We support a huge amount of piplines as each dataset needs special treatment. Each dataset belongs to a collection which has it’s own pipeline.

These pipelines do not have their own unique code, instead they use both the specification and configuration inputs to produce different behaviours.

The flow diagram is as follows:

There are several key processes ran here:

Collect - for all endpoints in this collection download a resouce and log the dowload
Plan - given the current and historic resources create a plan of which resources to process and assemble to which dataset with appropriate configurations
Transform - transform each resource
Assemble - load and aggregate all files into a sqlite3 file
Load - load the sqlite file into the platform
Bake - create baked versions of datasets in different formats

Collect, Plan, Transform, Assemble and Package Are all schuled and triggeed using airflow. The code for the airflow DAG can be found here. the DAG is autogenerated for all datasets with a colection in our specification.

within the airflow DAG for each collection there is a collection task which is ran using ECS Fargate. The code for the container can be found here. within this one task all processes except load are ran.

The load process is automatically triggered by AWS Eventbridge when a sqlite3 file is uploaded. There are three different forms of loading that we do:

load data into our postgis using digital-land-postgres
load sqlite files into an EFS volumne for datasette using digital-land-efs-sync
transform sqlite into an mbtiles file for datasette-tiles using tiles-builder

For all the repos above there is likely a reliance on digital-land-python

Data Package Pipelines

This hasn’t been generalised yet so may need some thought on generalisation moving forward.
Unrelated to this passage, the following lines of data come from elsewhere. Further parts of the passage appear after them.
First-principles data

| formula | space group | case | theory | remark | result |
|---|---|---|---|---|---|
| Ag2HgPbSe2Te2 | Fmm2 | - | r2SCAN meta-GGA | metallic, and in good metals electrons carry most of the heat; the lattice part leaves out scattering by electrons, so may be too high | lowest Γ-point phonon frequency excluding acoustic modes (imaginary reported as negative) 20.09 cm^-1; average κ_L at 300 K 0.610 W/m-K; mean phonon thermal conductivity κ_ph at 300 K, excluding phonon-isotope scattering 0.610 W/m-K |
| Ni4W | R-3m | - | r2SCAN meta-GGA | without LO-TO splitting | highest Γ-point phonon frequency 280 cm^-1 |
| As2OS2 | P1 | - | rVV10 | - | Voigt–Reuss–Hill shear modulus 11.48 GPa; Hill Young's modulus E_H 28.98 GPa; Poisson's ratio (Voigt–Reuss–Hill average) 0.262 |
| B3N2P | I-4m2 | P = 10 GPa | r2SCAN meta-GGA | without LO-TO splitting | highest Γ-point phonon frequency 1084 cm^-1 |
DFT results

compound; symmetry; theory; formation energy per atom [eV per atom]
Cs2TeSeS4; P1; PET-OMAD-S (machine-learned potential); -0.6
First-principles data

| Crystal | Theory | Energy relative to the P-4m2 order [meV/atom] |
|---|---|---|
| CuPt-ordered AsGa₂P | MACE-MPA-0 (machine-learned potential) | 1.220 |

At the PET-OMAD-S (machine-learned potential) level, I replacing Br in AuBr<sub>2</sub>Se<sub>6</sub> (P-1) (substitution level 1/6) (remark: doubtful: it includes the strain energy of another functional's geometry) shows a ΔE<sub>sub</sub> of 0.14 eV.

According to HSE06, the (010) surface of Sc5GeS5 (C2/m) (7.8 Å film) has a calculated band-gap energy of 0.00 eV.

According to r2SCAN, a (010)-oriented surface of Ca<sub>6</sub>Pd<sub>5</sub>Ag intermetallic (Cmmm) (d<sub>slab</sub> = 7.4 Å) has a mean NN distance of 2.964 Å, a vertical distance between the film's topmost and bottommost nuclei of 5.206 Å and a shortest interatomic distance d<sub>min</sub> of 2.868 Å.

At the PBEsol level, Nb substituting for Mn in Cs2MnBr6 (Fm-3m) (1 in 4) shows a total magnetic moment per cell of 10 Bohr magnetons and a largest atomic spin magnetic moment of 3.191 Bohr magnetons.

{"compound": "3R β-CuCNS", "space_group": "R3m, rhombohedral", "system": "Cd replacing Cu, with 25% cadmium", "method": "HSE06", "remark": "doubtful", "M_tot per cell [Bohr magnetons]": 0.500, "maximum site-projected spin moment [Bohr magnetons]": 0.146}
{"compound": "TlLiKSb (112̄0)", "space_group": "R3m, rhombohedral", "system": "7.1-Å-thick slab", "method": "r2SCAN", "IP [eV]": 3.58}
{"compound": "NiCa₆As₂", "space_group": "P6̄2m, hexagonal", "method": "r2SCAN", "density of states within about 0.4 eV of the Fermi energy [states/eV per atom]": 0.497}
{"compound": "ordered CdS₀.₈₇₅Se₀.₁₂₅", "space_group": "R3m, rhombohedral", "system": "neutral native S interstitial, pure-element reservoirs, 48-atom supercell", "method": "MS0", "remark": "doubtful: it includes the strain energy of another functional's geometry", "E_f [eV]": 1.87}
{"compound": "Pt₂Y₇Se₂ (010)", "space_group": "Imm2, orthorhombic", "system": "7.5-Å-thick slab", "method": "PBEsol", "electron work function [eV]": 3.61}
{"compound": "TaZr₃Si₂ (110)", "space_group": "Fmm2, orthorhombic", "system": "9.0-Å-thick slab", "method": "PBEsol", "electron work function [eV]": 3.65}
{"compound": "tetragonal zircon BiVO4", "space_group": "I41/amd", "system": "Ir substituting for Bi, 1 in 6", "method": "HSE06", "theoretical max. energy gap near EF [eV]": 2.912, "theoretical HOMO-LUMO energy gap ΔEHL [eV]": 2.912}
{"compound": "BaSiSe₃ (001)", "space_group": "C2/m, monoclinic", "system": "10.7-Å-thick slab", "method": "PET-OMAD-S (machine-learned potential)", "surface energy [J/m^2]": 0.11}
{"compound": "BiSn₃Te₄", "space_group": "R3̄m, rhombohedral", "system": "neutral native Sn interstitial, 32 atoms/cell", "method": "r2SCAN", "density of states within about 0.4 eV of the Fermi energy [states/eV per atom]": 0.351}
{"compound": "GaSeF", "space_group": "Pnnm", "method": "r2SCAN+D3(BJ)", "me* [m_0]": 0.27}
{"compound": "Sn₃HfS₃Se₅", "space_group": "P3m1, trigonal", "system": "neutral vacancy on the Se sublattice (site 3 of 5), pure-element reservoirs, 36-atom supercell", "method": "HSE06+D3(BJ)", "remark": "doubtful: it includes the strain energy of another functional's geometry", "E_f [eV]": 1.65}
{"compound": "TiCs₂P₂", "space_group": "Ibam, orthorhombic", "method": "DD-RSH-CAM", "theoretical max. energy gap near EF [eV]": 1.337, "theoretical HOMO-LUMO energy gap ΔEHL [eV]": 1.337}
{"compound": "RbKS", "space_group": "Pnma", "method": "HSE06", "theoretical lowest direct band-gap energy E_dir [eV]": 3.235}
{"compound": "zinc metagermanate ilmenite", "system": "Mn replacing Zn, on 1 of 8 sublattice sites", "method": "HSE06", "a [Å]": 4.970, "c-axis lattice parameter [Å]": 13.97, "average bond length at the dopant site (3 nearest neighbors) [Å]": 2.066, "per-atom volume change ΔV/V0 [%]": 0.762}
{"compound": "Mg2IrAl3", "space_group": "R-3m", "system": "Mn substituting for Ir, 1 in 8", "method": "HSE06", "substitutional energy [eV]": 2.08}
{"compound": "AuSnSb", "space_group": "R3", "method": "PBEsol", "formation energy per atom [eV per atom]": -0.07}
{"compound": "V2Al3", "space_group": "P4/m", "method": "SevenNet-l3i5 (machine-learned potential)", "remark": "without LO-TO splitting", "highest-frequency Γ mode without LO–TO splitting [1/cm]": 346}
{"compound": "LuYCsBr₇", "space_group": "Amm2, orthorhombic", "method": "DD-r2SCANH", "theoretical band-gap energy [eV]": 5.35}
{"compound": "SnFe₂ScO₆", "space_group": "R3, rhombohedral", "system": "In replacing Sn, on 1 of 4 sublattice sites", "method": "HSE03", "remark": "doubtful: the cells may be in different spin or electronic states, so their differences needn't come from the stated change", "M_tot per cell [Bohr magnetons]": 3}
{"compound": "La₄Ca₃ (101)", "space_group": "I4/mmm, tetragonal", "system": "11.1-Å-thick slab", "method": "BLYP", "density of states within about 0.2 eV of the Fermi energy [states/eV per atom]": 1.570}
{"compound": "Ge₇Si₅", "space_group": "Pm, monoclinic", "system": "neutral Ge antisite on the Si site (site 1 of 5), 24-atom cell, Ge-rich growth conditions", "method": "MS0", "remark": "doubtful: it includes the strain energy of another functional's geometry", "E_f [eV]": 0.00}
{"compound": "Al₃Pt₂Rh (110)", "space_group": "P4/mmm, tetragonal", "system": "8.2-Å-thick slab", "method": "PBEsol", "density of states within about 0.2 eV of the Fermi energy [states/eV per atom]": 0.366}
{"compound": "PbFCl-type PbFI", "system": "sheet, 1L", "method": "r2SCAN+rVV10", "energy of cleavage [J/m^2]": 0.25}
{"compound": "FeCoSi", "space_group": "Pnma", "method": "LDA", "magnetic moment [μB per atom]": 0.23}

{"compound": "tetragonal Nb5S4", "space_group": "I4/m", "system": "Cl_{S}, 1 of 12 replaced", "method": "r2SCAN", "electronic density of states near the Fermi level (within about 0.4 eV) [states/eV per atom]": 0.477}
{"compound": "orthorhombic Zr2Hf4C3N3", "space_group": "Pmm2", "system": "neutral V_{Hf} (site 3 of 4), simulation box of 24 atoms", "method": "LDA", "electronic density of states near the Fermi level (within about 0.4 eV) [states/eV per atom]": 0.196}
{"compound": "triclinic Au11PtSr", "space_group": "P-1", "system": "neutral V_{Au} (site 2 of 7), simulation box of 26 atoms", "method": "HSE06", "electronic density of states near the Fermi level (within about 0.4 eV) [states/eV per atom]": 0.272}
{"compound": "tetragonal SnAgMn2Se4", "space_group": "I-42m", "system": "neutral V_{Sn}, simulation box of 32 atoms", "method": "LDA", "electronic density of states near the Fermi level (within about 0.4 eV) [states/eV per atom]": 0.165, "M_tot per cell [μ_B]": 0.000, "largest atomic spin magnetic moment [μ_B]": 4.354}
{"compound": "Pt4Ni4Ge5Si3", "space_group": "Cm", "system": "Fe substituting for Ni (next to 3 Ge and 3 Si), 1 in 8", "method": "HSE12s", "electronic density of states near the Fermi level (within about 0.4 eV) [states/eV per atom]": 0.220}
{"compound": "cubic Mn4WNb", "space_group": "F-43m", "method": "r2SCAN", "electronic density of states near the Fermi level (within about 0.4 eV) [states/eV per atom]": 0.994, "DOS spin polarization near E_F [%]": 37.99, "largest atomic spin magnetic moment [μ_B]": 1.901}
{"compound": "cubic PtCr4Mo", "space_group": "F-43m", "method": "MS1", "electronic density of states near the Fermi level (within about 0.4 eV) [states/eV per atom]": 0.914}
{"compound": "trigonal Al3NiCo2", "space_group": "P3m1", "system": "neutral V_{Ni}, simulation box of 54 atoms", "method": "PBEsol", "electronic density of states near the Fermi level (within about 0.4 eV) [states/eV per atom]": 0.697, "DOS spin polarization near E_F [%]": -36.66, "M_tot per cell [μ_B]": 21.62, "largest atomic spin magnetic moment [μ_B]": 1.338}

This pipeline is very simple as it just builds the organisation.csv.

It is another DAG in airflow and is triggered once the required data collection pipelines have been ran.

The build is ran using data-package-builder-task

Digital Land Pipeline

A very specific pipline which builds the digital-land.sqlite3 and performance.sqlite3 and loads the relevant information from digital-land.sqlite3 into the platform

This isn’t triggered in airflow instead it is ran as a Github action using the digital-land-builder.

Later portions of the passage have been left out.